Other industrial uses could of course be approved if industrial zoning were granted to a site, but that can be problematic. In areas where there is no nearby industrial zoning, a new industrial project could be challenged as illegal “spot zoning.” And McClellan firmly believes it’s better to allow ag tracts to keep their agricultural zoning and allow limited industrial uses through the special-use-permit system.
“The whole special-use-permit system is to get away from spot zoning,” McClellan said. “Every oil and gas well isn’t going to be around forever. It could be there 20, 40, 50 years, but those wells are on the list of 14 items. Would you create a little industrial zone for every one of those?
“Our facility would have a shorter lifespan than the oil and gas development around here.”
Opponents of the E & P waste facility had complained that it would be far from temporary and that the McClellans could just open a new facility on an unused portion of their land once they were done with the first site, but McClellan said that would not be the case.
“A pit liner has a 20-year lifespan, after which we would reclaim everything and get out of there. Would we move to another part of the property? That’s not the way we’re going to operate. We’re not asking for a little, thinking that we’ll turn this into so much more. We’re asking for what we’re asking. Where we have it is the best place on the property. We have no interest in expanding it.”
McClellan said industrial activities are critical to economic development in Montezuma County and limiting those to a prescribed list, at least on ag lands, would hamstring the quest to create jobs.
“Look at all the natural resources we have and what comes from them in the area. Oil and gas, coal and lumber, and aggregates, which you use for asphalt and concrete. There’s molybdenum in Rico. Who doesn’t use those on a daily basis?
“Everybody needs these things but nobody wants them – they want them in somebody else’s backyard. The thing about our facility is it wasn’t in anybody’s backyard. I bet within a five-mile radius we didn’t have five neighbors.
“The citizens of this county need to figure out whether we want to be a bedroom community and do away with all these things, or are we going to build a sustainable economic base with the natural resources we have?”
He said preserving agriculture is always mentioned as a priority in the county, but most farmers and ranchers can’t make a living without other sources of income. “I hope every farm and ranch has a gas well on it because that might be what it takes to sustain those farms and ranches and keep them together. There are people right now that will tell you they would have lost their farm years ago if they had not received carbon-dioxide royalties from Kinder-Morgan.”
McClellan said he knows he has made enemies with his proposal and lawsuit, but he is undaunted. “I don’t take any of this personally, and if somebody wants to make it a personal issue, I am still not going to take it personally.

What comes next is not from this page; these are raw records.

| 0.20 | 0.149 | 0.195 | 0.237 | 0.263 | 0.340 |
| 0.31 | 0.304 | 0.401 | 0.486 | 0.545 | 0.697 |
| 0.51 | 0.672 | 0.898 | 1.093 | 1.251 | 1.590 |
| 0.82 | 1.165 | 1.587 | 1.948 | 2.316 | 2.983 |
| 1.27 | 1.600 | 2.283 | 2.839 | 3.617 | 4.794 |
| 1.99 | 2.043 | 3.160 | 4.030 | 5.585 | 7.478 |
| 3.01 | 2.603 | 4.164 | 5.736 | 8.462 | 11.350 |
| 3.98 | 3.290 | 5.209 | 7.464 | 11.054 | 15.087 |
| 5.00 | 4.096 | 6.194 | 9.325 | 13.717 | 19.149 |
| 6.02 | 4.825 | 7.193 | 11.340 | 16.399 | 23.284 |
| 6.99 | 5.624 | 8.204 | 13.101 | 18.896 | 27.056 |
| 8.01 | 6.538 | 9.122 | 15.068 | 21.543 | 31.326 |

“I’ve seen this happen over and over again. It’s not just this project. There’s a lot of animosity toward industrial activities in this area.” He blames this on “a small core group that raises all the Cain.”
McClellan said he enjoyed his 3 1/2 years on the planning commission (he resigned in July) but has no desire to repeat it. He would still, however, consider a run for commissioner. “I would consider that, yeah. I definitely would.” He backed out of consideration in 2008 because he was moving from one district to another.
But for now, he said, his sights are focused on getting the controversial project reconsidered. “All we’ve asked from the very beginning was that the county commissioners consider our project on its merits and not make a determination based on technicalities in the code.